If you've been to the former Soviet Union and seen any of the myriad WWII statues, you're often left wondering why they must all be uniformly grandiose and somber. Somehow they fail to impress. Whether its their distance from the actual battle, your knowledge of their ubiquity, or that the Almaty statue likely resembles the Yakutsk statue, or that they kind of look like every other Soviet statue....one is left ruminating how the Soviet Union was so often a place of uniformity, even among its monstrosities. But this is totally different. First, the statues are moving and quite unlike any other Soviet sculptures I've seen in terms of real pathos and creativity, even within a restrained vocabulary. And second, even if they strike that somber, grandiose note, it's utterly fitting here. It's the only correct note. So let's salute a little known statue, and its little known artist, E. V. Vuchetich, and its main engineer, V.N. Nikitin. When it was completed in 1967 it was the world's tallest statue at 67m.

More soon to come from the Volga.







Saturday, July 16, 2011

Dacha and Football

- some of the Loko toughs.
- Annie and the guy with the scarf-buying problem
- that sort of night for Lokomotiv
- no shortage of energy
- sort of like stationary, drunken, mass yoga.
- the happy family na dache
- local Russian girl on a bike
- the entry to Sveta's neighbor's dacha.
- shahlyk grilling on the open fire, fresh well water waiting to be fetched...
- all Russian girls must know how to distribute the potatoes.
- peonies: check.

Well, Sveta was in town from London, and so of course we had to hit up the dacha and the football. As the photos reveal, Sveta's family dacha is a little sanctuary only 50km from Moscow, but it feels much farther than that. Plus the three hours of traffic helps increase the sense of distance! Shashlyki, Russian salads, fresh produce from the garden, and some good old fashioned physical labor, just enough to remind this city-dweller what "work" feels like.
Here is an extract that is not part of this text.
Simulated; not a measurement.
{"formula": "CaAl6", "space_group": "P4/nbm", "property": "optical response and colour of a metal", "method": {"name": "r²SCAN", "program": "dft", "known_error": "In our tests on 21 metals, its reflectance near 633 nm missed the measured one by 4 percentage points in the median, but by 19 to 28 in copper, TiN and AuAl₂, and in an earlier test by 38 in VN."}, "notes": ["The spectrum is that of independent particles, without local fields or spin–orbit coupling. The free electrons' damping isn't calculated, but taken as 0.1 eV. The transitions between bands are smeared by 0.1 eV, and their lifetimes, which would smooth peaks and dips, are left out.", "A reflectance is a flat surface's at normal incidence, and the colour is that of its mirror reflection in daylight. They and ε are means over polarisations. The film is free-standing and has that mean ε, and the sunlight is AM1.5G. The sphere is far smaller than the wavelength, and a value for a range is a mean over photon energy. The dip is the lowest clear local minimum from 390 to 750 nm, and its place is only rough.", "The lowest plasmon is taken as the first energy at which ε₁ rises through zero with an ε₂ under 2, or under 5 if that zero is sharp. The strongest peak of energy loss can lie far higher. Over 8 eV ε₁ often grazes zero, so the plasmon can be many eV wide, and another zero could have counted. Its energy hasn't been tested against measurement."], "values": {"unscreened_plasma_energy_of_free_electrons_eV": 5.07, "least_unscreened_plasma_energy_over_polarisations_eV": 3.07, "polarisation_of_plasmon_and_onset": "across c", "lowest_plasmon_eV": 13.97, "interband_onset_eV": null, "reflectance_percent": {"450 nm": 75, "550 nm": 68, "633 nm": 64, "650 nm": 64}, "permittivity_at_633_nm": {"ε1": -3.3, "ε2": 34}, "dip_in_reflectance": {"wavelength_nm": 710, "reflectance_percent": 62}, "interband_ε2": {"0.5 eV": 111, "0.75 eV": 59, "1 eV": 42, "1.25 eV": 38, "1.5 eV": 26, "2 eV": 33, "3 eV": 17, "5 eV": 3.0}, "plasmonic_quality_−ε1/ε2_at_633_nm": 0.1, "colour_CIELAB": {"L*": 86, "a*": -1, "b*": -5, "C*": 6}, "sunlight_absorbed_by_an_opaque_piece_percent": 29, "daylight_through_a_10_nm_film_percent": 11, "width_of_hyperbolic_range_eV": 0.0, "absorption_of_a_small_sphere_in_water_um2_per_um3": {"400 to 700 nm": 7.2, "700 to 1350 nm": 3.2}, "mean_interband_ε2_from_800_to_2500_nm": 48}, "structure": {"origin_choice": 2, "cell": {"a": 5.901, "c": 8}, "sites": [["Ca", "2c", 0.75, 0.25, 0], ["Al", "4g", 0.25, 0.25, 0.1625], ["Al", "8m", 0.0735, 0.9265, 0.3569]], "relaxed_in": "r²SCAN", "starting_structure": "a calculated one from the Alexandria database"}, "ground_state": {"method": "r²SCAN", "program": "dft", "energy_above_hull_meV_per_atom": 77, "magnetic_order": "none"}, "notes_on_the_results": {"notes": ["The free electrons' plasma energy is 5.07 eV (5.8 across c and 3.1 along c). The plasmon is given for light polarised across c, where the crystal conducts best. With the transitions between bands, the lowest plasmon lies at 13.97 eV, where that polarisation's ε₁ rises through zero and ε₂, with the free electrons' part, is 0.07.", "Up to 8 eV, the mean ε₂ of the transitions between bands has a local peak of 37 at 2.3 eV. For light polarised across c, the ε₂ of the transitions between bands is already over 1 at 0.3 eV, the lowest energy that is looked at, so no onset is given. A clear window, in which it stays under 1 just above the plasmon, is looked for only where the plasmon lies under 5 eV.", "At 633 nm, by axis, ε is −9.4 + 35i across c and 8.8 + 33i along c. Depending on the polarisation, it reflects 67% across c and 58% along c, a contrast of 9 points.", "The absorption of a small sphere of it in water has no strong, clear peak between 0.5 and 5 eV, but rises to 72 μm² per μm³ by 5 eV. The sphere's plasmon needs ε₁ near −3.5 and a small ε₂.", "From 0.62 eV to 2.41 eV, ε₁ is negative for one polarisation and positive for another. But to count as hyperbolic it has to be larger in size than ε₂ in both, and no such range is 0.05 eV wide. Within that stretch it comes nearest at 1.48 eV, where ε is −24 + 24i across c and 23 + 33i along c."]}, "run_times": {"this_property": ["r²SCAN single point with independent-particle optics (14 atoms, 216 k-points, 120 bands, k·p interpolation between the k-points): 69 s on 4 vCPUs (AMD EPYC)."]}}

Also stopped in to visit Lokomotiv - aka Loko - formerly the Railway Ministry's soccer team, with Sveta's cousin Sasha and my friend Annie. Unfortunately we neither participated in nor witnessed any fights, nor outbursts of xenophobia. In fact the only law-breaking going on was amongst the four of us sneaking beers in the park before the game. Loko was soundly defeated, but fun was had by all.